Thanks to a spate of high-profile hacks like Talk Talk, PageUp, and MyHeritage, data security is on everyone’s mind. A lot of people have become more aware of the use of data and its potential loss. The stakes are high for every organisation.
Your reputation is valuable too
Loss of data, whether through a hack, negligence, or some other poor governance, causes a tremendous loss of trust with consumers. So there aren’t just the financial consequences of a data breach to consider. There’s also a reputational cost that could take years to recover. Just to take one example – Talk Talk’s data breach cost them £60m and the loss of more than 100,000 customers. This is a situation you do not want to be in
Who is responsible for securing data?
In larger organisations, data security tends to fall to a dedicated cyber-security team. They are responsible for penetration testing, ensuring firewalls and other security measures are in place, and running red and blue teams (teams of hackers who either attack or protect a system).
In a smaller organisation, it usually falls to the IT team. This is where data security becomes a lot more tricky. Some organisations don’t have the resources to dedicate to red and blue hacker teams. Plus, data security is usually something you’re a whizz at…or that you kind of get by with. Considering the value of personal data today, data security is not something you can muddle through. If you have to hope for the best, then your security is not robust enough.
How to secure your data
As a start point, your data security needs to encompass:
- Control over who has access to data.
- Clear processes to request and receive data access (with these processes communicated across your organisation).
- Physical security to protect data.
- Regular penetration testing to check the security of existing systems.
- Encryption of any personal data.
- Auditing to understand who has used data, and what it was used for.
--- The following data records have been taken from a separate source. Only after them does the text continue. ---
Relaxed structures from a DFT study of an O vacancy near the interface of amorphous HfO2 on amorphous InGaZn4O7

They can include metastable forms and reference structures, such as a clean host or a free molecule. Learned potentials proposed many of the starting structures, and made any amorphous part.

A periodic cell (Ga11Hf40In11O156Zn44), relaxed in r2SCAN:
262
Lattice="11 0 0 0 11 0 0 0 26.5684" pbc="T T T"
O 4.493 8.626 0.095
O 3.039 6.487 0.61
O 10.939 7.098 0.611
In 1.473 2.624 0.843
O 6.919 9.097 0.922
Zn 7.352 7.193 1.125
Zn 10.803 10.862 1.095
O 1.854 10.037 1.17
O 6.215 5.606 1.276
Zn 5.885 1.84 1.439
Zn 2.931 8.443 1.358
O 5.147 0.012 1.535
O 1.405 4.58 1.467
In 8.235 10.614 1.714
Zn 4.439 5.965 1.946
O 10.83 1.815 2.021
Zn 3.28 0.099 2.089
Zn 10.255 7.793 2.293
O 7.63 1.585 2.435
O 2.593 1.887 2.464
O 5.25 3.396 2.454
Zn 5.621 9.223 2.468
O 8.851 4.199 2.686
Zn 6.879 4.369 2.68
Ga 9.22 2.421 2.788
O 8.442 7.294 2.793
O 4.292 7.869 2.761
Zn 1.486 5.2 3.259
O 3.45 5.508 3.636
O 7.031 9.986 3.63
Zn 0.926 1.89 3.7
In 3.696 3.24 3.738
O 0.11 6.477 3.715
O 10.323 9.097 3.942
O 3.934 10.615 3.959
In 8.977 5.72 4.16
Zn 5.754 0.279 4.336
O 9.905 1.875 4.511
O 1.7 3.555 4.456
Ga 3.732 7.191 4.45
Zn 8.204 8.707 4.455
O 7.004 4.914 4.611
O 2.221 8.353 4.577
Zn 10.094 10.921 4.601
Ga 0.45 7.909 4.849
O 5.003 2.094 4.999
O 1.24 0.317 5.067
Ga 2.719 10.071 5.16
Zn 6.339 3.384 5.485
O 8.239 7.21 5.686
O 5.047 7.437 5.684
O 9.969 4.943 5.887
Zn 0.961 4.657 5.957
Zn 9.513 3.04 6.101
Zn 6.482 6.163 6.112
O 8.893 10.422 6.074
O 5.982 10.883 6.361
O 2.205 6.025 6.455
Ga 1.147 1.337 6.63
O 0.055 7.932 6.628
Zn 4.635 1.317 6.742
O 7.72 2.434 6.737
Zn 5.343 9.032 6.743
Ga 7.664 0.511 6.908
O 0.389 2.961 6.945
O 5.319 4.525 6.892
O 3.317 9.584 6.864
In 9.431 6.568 7.341
Zn 10.139 9.574 7.344
O 2.82 1.182 7.403
Zn 3.653 5.264 7.474
O 0.143 0.24 7.729
Zn 1.88 7.542 7.686
O 7.6 5.53 7.981
O 6.328 8.354 8.339
In 6.561 3.652 8.419
Ga 2.651 10.46 8.449
O 5.214 2.019 8.49
O 7.701 0.268 8.727
Zn 0.631 3.886 8.723
O 10.676 5.578 8.743
O 9.383 8.4 8.758
O 2.585 4.127 8.928
O 3.509 6.878 8.884
O 1.507 9.047 8.887
Zn 3.305 2.343 9.206
Ga 0.24 0.924 9.445
Zn 4.615 8.368 9.44
Zn 5.749 0.542 9.593
In 6.709 6.463 9.609
O 4.196 10.262 9.584
O 2.039 0.76 9.838
O 10.667 2.591 9.821
In 7.693 9.347 9.796
O 5.353 4.877 10.052
In 10.937 8.945 10.304
Zn 8.281 1.346 10.409
O 7.369 3.105 10.4
O 10.101 10.883 10.394
In 3.303 5.488 10.464
Ga 10.268 5.918 10.476
O 8.414 6.122 10.88
O 6.043 8.003 10.855
O 4.069 2.092 11.045
O 0.52 7.116 11.089
O 6.899 10.992 11.083
Zn 5.58 3.329 11.368
O 8.926 8.876 11.505
In 3.331 10.981 11.521
Zn 8.406 4.261 11.621
O 10.408 4.548 11.726
Zn 10.767 2.624 11.78
O 1.587 9.795 11.937
O 2.278 4.59 12.089
O 3.713 6.877 12.122
Zn 2.067 7.952 12.162
O 9.079 1.598 12.291
Zn 9.413 10.627 12.256
Zn 2.743 2.663 12.401
Zn 8.287 7.39 12.539
Ga 5.167 7.95 12.569
O 4.71 9.739 12.588
Zn 6.383 10.776 12.934
O 1.014 1.817 12.988
Zn 0.577 5.448 13.055
O 5.141 4.007 13.165
O 6.541 7.037 13.426
O 3.71 0.94 13.466
O 8.17 4.105 13.55
Zn 3.487 5.128 13.61
Zn 1.052 10.864 13.689
O 6.534 1.612 13.778
O 1.393 7.122 13.775
Ga 8.262 2.271 13.853
O 9.546 6.673 13.859
O 10.21 9.981 13.893
Zn 6.469 5.094 13.969
Zn 10.746 8.126 14.309
O 7.151 9.601 14.302
O 2.953 3.212 14.396
O 10.939 4.27 14.624
Zn 4.087 10.272 14.605
Hf 4.804 2.235 14.68
O 4.521 8.227 14.744
O 2.189 9.748 14.894
Hf 1.14 2.697 14.99
O 9.305 1.524 15.173
Hf 9.271 5.255 15.296
O 3.114 5.765 15.437
Hf 2.588 7.723 15.411
Hf 8.738 10.324 15.389
Hf 6.503 7.85 15.548
O 7.253 5.897 15.601
O 0.971 0.877 15.654
O 4.77 0.692 16.033
O 5.107 3.771 16.035
O 0.647 7.97 16.136
O 8.464 8.343 16.119
O 8.192 3.763 16.213
O 7.537 0.461 16.57
O 10.235 10.002 16.66
O 1.866 3.295 16.815
Hf 1.307 10.264 16.866
O 5.384 6.569 17.031
Hf 3.404 4.631 17.108
O 9.812 6.013 17.068
O 5.872 9.097 17.061
Hf 8.743 2.082 17.199
O 2.901 8.749 17.194
Hf 6.615 4.721 17.368
Hf 10.115 8.002 17.456
Hf 5.834 0.062 17.689
O 10.276 3.512 18.026
O 1.941 0.636 18.162
Hf 4.459 7.912 18.219
O 10.153 1.039 18.295
O 7.244 2.836 18.311
O 2.995 6.209 18.329
Hf 0.919 2.285 18.509
O 4.904 4.273 18.496
O 0.381 9.333 18.628
O 7.715 5.81 18.72
O 8.787 8.652 18.924
O 7.477 0.237 19.039
O 4.638 9.892 18.997
Hf 9.609 5.114 19.139
O 5.103 1.478 19.227
O 2.325 3.786 19.217
O 0.273 6.732 19.213
Hf 9.37 10.603 19.535
O 5.67 7.436 19.849
Hf 4.211 3.23 20.075
Hf 1.857 5.641 20.082
Hf 7.215 1.978 20.301
O 8.67 3.617 20.329
Hf 7.693 7.683 20.298
Hf 1.134 8.777 20.357
O 0.599 2.021 20.51
O 2.809 7.54 20.589
Hf 4.365 10.971 20.617
O 10.956 4.67 20.74
O 8.981 1.091 20.857
O 8.998 6.384 20.919
O 2.429 10.234 20.995
O 10.929 10.363 20.999
O 5.925 3.426 21.085
O 3.338 1.681 21.178
O 3.556 4.904 21.246
O 8.406 9.524 21.291
O 6.16 0.549 21.466
Hf 9.972 2.749 21.578
Hf 4.732 7.382 21.687
Hf 1.572 0.866 21.919
O 0.119 7.886 21.904
O 4.815 9.433 21.889
O 6.789 7.982 22.192
O 1.471 5.856 22.336
Hf 10.267 5.876 22.416
O 5.757 5.891 22.641
O 7.888 2.58 22.653
Hf 9.893 9.975 22.75
Hf 6.63 10.061 22.754
O 1.702 3.007 22.865
O 10.763 1.149 22.96
Hf 6.523 4.059 22.965
O 10.336 3.951 23.202
Hf 2.886 4.483 23.16
O 3.626 7.537 23.387
O 8.345 5.54 23.452
Hf 1.587 7.655 23.479
O 4.63 3.405 23.581
O 0.825 9.607 23.588
O 8.324 10.93 23.6
O 9.033 8.341 23.753
O 2.289 0.753 23.886
Hf 7.157 7.095 24.107
O 5.76 0.569 24.247
O 0.033 6.664 24.441
Hf 0.496 2.432 24.538
O 6.191 8.927 24.533
Hf 7.743 1.538 24.711
O 2.528 5.71 24.77
Hf 4.028 1.806 24.861
Zn 9.165 4.188 24.883
O 7.185 3.61 24.956
O 9.528 2.162 25.149
O 5.667 6.125 25.215
Hf 3.989 7.185 25.439
O 2.108 8.305 25.37
Hf 1.721 10.36 25.43
O 2.424 2.986 25.453
Hf 9.942 7.988 25.555
O 0.054 4.155 25.739
O 3.693 0.028 25.843
O 8.224 7.066 25.926
O 10.662 9.76 25.969
O 0.801 1.069 26.14
Hf 5.654 10.238 26.119
O 5.106 2.592 26.331
Zn 5.922 4.396 26.28
O 7.314 0.507 26.393
Hf 1.18 5.705 26.394

A periodic cell (Ga11Hf40In11O156Zn44), relaxed in r2SCAN:
262
Lattice="11 0 0 0 11 0 0 0 26.5684" pbc="T T T"
O 4.498 8.603 0.084
O 2.976 6.522 0.643
O 10.925 7.208 0.57
In 1.453 2.602 0.843
O 6.958 9.057 0.861
Zn 7.36 7.147 1.097
Zn 10.955 10.862 1.126
O 1.828 10.035 1.159
O 6.193 5.582 1.291
Zn 2.925 8.469 1.344
Zn 5.967 1.772 1.423
O 1.339 4.575 1.479
In 8.34 10.558 1.51
O 5.147 10.976 1.47
Zn 4.439 6.036 1.926
O 10.872 1.753 2.045
Zn 3.3 0.105 2.065
O 7.768 1.474 2.313
Zn 10.248 7.862 2.27
Zn 5.674 9.23 2.413
O 2.613 1.889 2.454
O 5.368 3.273 2.52
O 8.87 4.173 2.687
Zn 6.899 4.378 2.69
Ga 9.258 2.402 2.784
O 8.455 7.286 2.764
O 4.314 7.904 2.755
Zn 1.515 5.218 3.254
O 3.487 5.513 3.612
O 7.079 9.997 3.575
Zn 0.974 1.9 3.722
In 3.742 3.231 3.716
O 0.128 6.511 3.683
O 10.33 9.142 3.924
O 3.949 10.636 3.943
In 9.009 5.729 4.139
Zn 5.78 0.245 4.336
O 1.745 3.568 4.449
Ga 3.756 7.203 4.439
Zn 8.198 8.719 4.448
O 9.93 1.881 4.515
O 7.042 4.914 4.618
O 2.239 8.366 4.567
Zn 10.126 10.938 4.659
Ga 0.46 7.937 4.823
O 5.022 2.081 5.014
O 1.262 0.325 5.074
Ga 2.748 10.08 5.152
Zn 6.347 3.385 5.478
O 8.264 7.22 5.665
O 5.072 7.441 5.673
Zn 0.993 4.666 5.949
O 10 4.956 5.867
Zn 9.53 3.058 6.101
Zn 6.507 6.165 6.108
O 8.902 10.418 6.085
O 2.235 6.037 6.441
O 6.007 10.873 6.353
Ga 1.169 1.348 6.639
O 0.07 7.945 6.603
Zn 4.657 1.309 6.747
O 7.742 2.438 6.735
Zn 5.362 9.026 6.75
Ga 7.68 0.517 6.915
O 0.413 2.976 6.934
O 5.337 4.529 6.888
O 3.343 9.592 6.856
In 9.449 6.578 7.328
O 2.839 1.182 7.409
Zn 10.165 9.578 7.355
Zn 3.673 5.272 7.476
O 0.138 0.264 7.721
Zn 1.897 7.55 7.669
O 7.617 5.539 7.97
O 6.344 8.351 8.341
In 6.575 3.658 8.417
Ga 2.671 10.461 8.448
O 5.234 2.019 8.489
O 7.711 0.27 8.731
Zn 0.646 3.891 8.721
O 10.687 5.58 8.732
O 9.401 8.398 8.752
O 2.601 4.132 8.923
O 3.517 6.884 8.881
O 1.504 9.06 8.858
Zn 3.321 2.347 9.206
Ga 0.251 0.927 9.446
Zn 4.631 8.365 9.449
Zn 5.758 0.547 9.606
In 6.728 6.463 9.61
O 4.208 10.26 9.584
O 2.05 0.76 9.835
O 10.681 2.596 9.816
In 7.709 9.347 9.795
O 5.364 4.881 10.044
In 10.957 8.948 10.307
Zn 8.288 1.352 10.413
O 7.382 3.113 10.399
O 10.109 10.882 10.386
In 3.312 5.492 10.465
Ga 10.283 5.919 10.469
O 8.431 6.12 10.878
O 6.057 8.002 10.858
O 4.084 2.092 11.04
O 0.542 7.113 11.072
O 6.914 10.99 11.085
Zn 5.59 3.337 11.367
O 8.942 8.868 11.498
In 3.337 10.98 11.521
Zn 8.42 4.263 11.63
O 10.422 4.552 11.722
Zn 10.778 2.627 11.777
O 1.593 9.79 11.925
O 2.292 4.589 12.091
O 3.722 6.88 12.114
Zn 2.076 7.948 12.164
Zn 9.417 10.626 12.246
O 9.089 1.599 12.291
Zn 2.753 2.661 12.399
Zn 8.307 7.386 12.544
Ga 5.175 7.947 12.575
O 4.718 9.737 12.583
Zn 6.387 10.778 12.935
O 1.024 1.821 12.979
Zn 0.578 5.441 13.065
O 5.151 4.005 13.167
O 6.555 7.023 13.418
O 3.72 0.939 13.458
O 8.188 4.101 13.558
Zn 3.494 5.12 13.621
Zn 1.054 10.866 13.687
O 6.547 1.61 13.781
O 1.396 7.115 13.771
Ga 8.278 2.269 13.862
O 9.556 6.662 13.875
O 10.217 9.973 13.875
Zn 6.488 5.083 13.972
Zn 10.752 8.122 14.319
O 7.169 9.585 14.28
O 2.962 3.206 14.398
O 10.944 4.267 14.634
Zn 4.088 10.263 14.598
Hf 4.813 2.232 14.68
O 4.528 8.209 14.724
O 2.192 9.729 14.88
Hf 1.15 2.695 14.996
O 9.322 1.52 15.18
Hf 9.288 5.253 15.332
O 3.112 5.755 15.447
Hf 2.586 7.713 15.408
Hf 8.748 10.323 15.37
Hf 6.516 7.837 15.527
O 0.99 0.861 15.616
O 7.271 5.886 15.606
O 4.772 0.683 16.021
O 5.111 3.762 16.041
O 0.653 7.941 16.148
O 8.475 8.339 16.109
O 8.21 3.752 16.23
O 7.54 0.456 16.547
O 10.256 9.994 16.617
O 1.857 3.3 16.822
Hf 1.317 10.267 16.862
O 5.386 6.555 17.01
O 5.885 9.093 17.017
Hf 3.401 4.631 17.131
O 9.826 6.017 17.113
Hf 8.747 2.056 17.219
O 2.904 8.755 17.185
Hf 6.61 4.7 17.371
Hf 10.105 8.024 17.454
Hf 5.847 0.061 17.673
O 1.957 0.665 18.109
O 10.271 3.499 18.056
Hf 4.479 7.916 18.181
O 10.162 1.016 18.3
O 7.252 2.843 18.325
O 2.995 6.216 18.346
Hf 0.919 2.277 18.529
O 4.899 4.252 18.508
O 0.342 9.373 18.639
O 7.697 5.802 18.733
O 8.761 8.652 18.91
O 7.494 0.261 19.014
O 4.707 9.871 18.971
O 5.089 1.472 19.214
O 2.324 3.777 19.235
Hf 9.582 5.092 19.171
O 0.299 6.811 19.311
Hf 9.365 10.588 19.58
O 5.638 7.402 19.821
Hf 4.194 3.202 20.093
Hf 1.852 5.646 20.101
Hf 7.217 1.972 20.309
Hf 7.672 7.66 20.273
O 8.666 3.62 20.368
Hf 1.068 8.751 20.367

A good foundation is to secure all data by exception. This means you consider reasons why the data can’t be accessed, not why it could be accessed. Start with giving everyone in the organisation access and then work backwards. What data does everyone need access to? What data can be restricted, or which individuals need to be restricted, and by how much?
For organisations with limited resources, there are many effective security tools that have out-of-the-box functionality to get you started. Simply turn on functions that your organisation needs (such as masking, encryption, and role-level permissions).
It’s vital to assign responsibility for data sets to a clear owner; everyone needs to know who the data owner is. This helps with data auditing and governance. If something goes wrong, a clear chain of command to report to will vastly help with patching any security flaws.
Even the best security can fail
Of course, no matter how secure your systems, breaches can still occur. When securing your systems, also consider any crisis management that you may need if the data is lost. You could have the best firewall in the world, but nothing is there to stop a rogue employee from taking a photo of data on their screen and leaking it. The right technology, protocols and processes still have their limits.
Non-sensitive data can become sensitive when analysed
People also tend to think of access to data in an isolated way. When securing data, often information such as full names and addresses are highly secured and access restricted. However, other data sets, like a date of birth and postcode might not be as secure and can lead to someone being identified. Margin is a highly sensitive and controlled figure in many organisations. But employees with access to sales and supply chain data could combine them to estimate the company margin.
When securing data, therefore, don’t just consider the data itself but what it could become. Secure the elements of sensitive data as well. Don’t fall for data that is pseudo-anonymous by believing that it’s fully secure and anonymous.
Data security should not hinder operations
Another aspect of data security to consider is the user experience of your security approach. Employees need a seamless user experience when working. Security systems must not hinder their work. It needs to run in the background without requiring their involvement. They shouldn’t even know that it’s there.
Employees are your weakest link
Speaking of which, people are often the weakest link in your security. Again, there’s very little you can do to stop someone from taking a photo of a computer screen. An integral part of data security is educating people on best practice. That includes teaching them not to write passwords down, what makes a strong password and to always lock their computers when away from their desks. Hold regular sessions to refresh their knowledge and keep people up to speed with current security threats.
Keep backing-up your data
Also back-up your data on a regular (weekly or daily) basis. In the event of a data breach or hack, that back-up will come in handy. It also gives you an opportunity to audit your data at the same time.
Take it seriously
Any organisation that uses data needs to take data security seriously. There is a risk when you store any data. It’s precious stuff, and there are a lot of people out there who’d love to get their hands on it. Following data security best practices will stop them in their tracks. Good data governance will also prevent leaks from occurring.
You cannot use data without securing it. That goes beyond physical security, pen tests and firewalls. It’s also about the mindset of your employees and their respect for data. Create a culture of accountability, and the rest of your data security will be much easier to implement.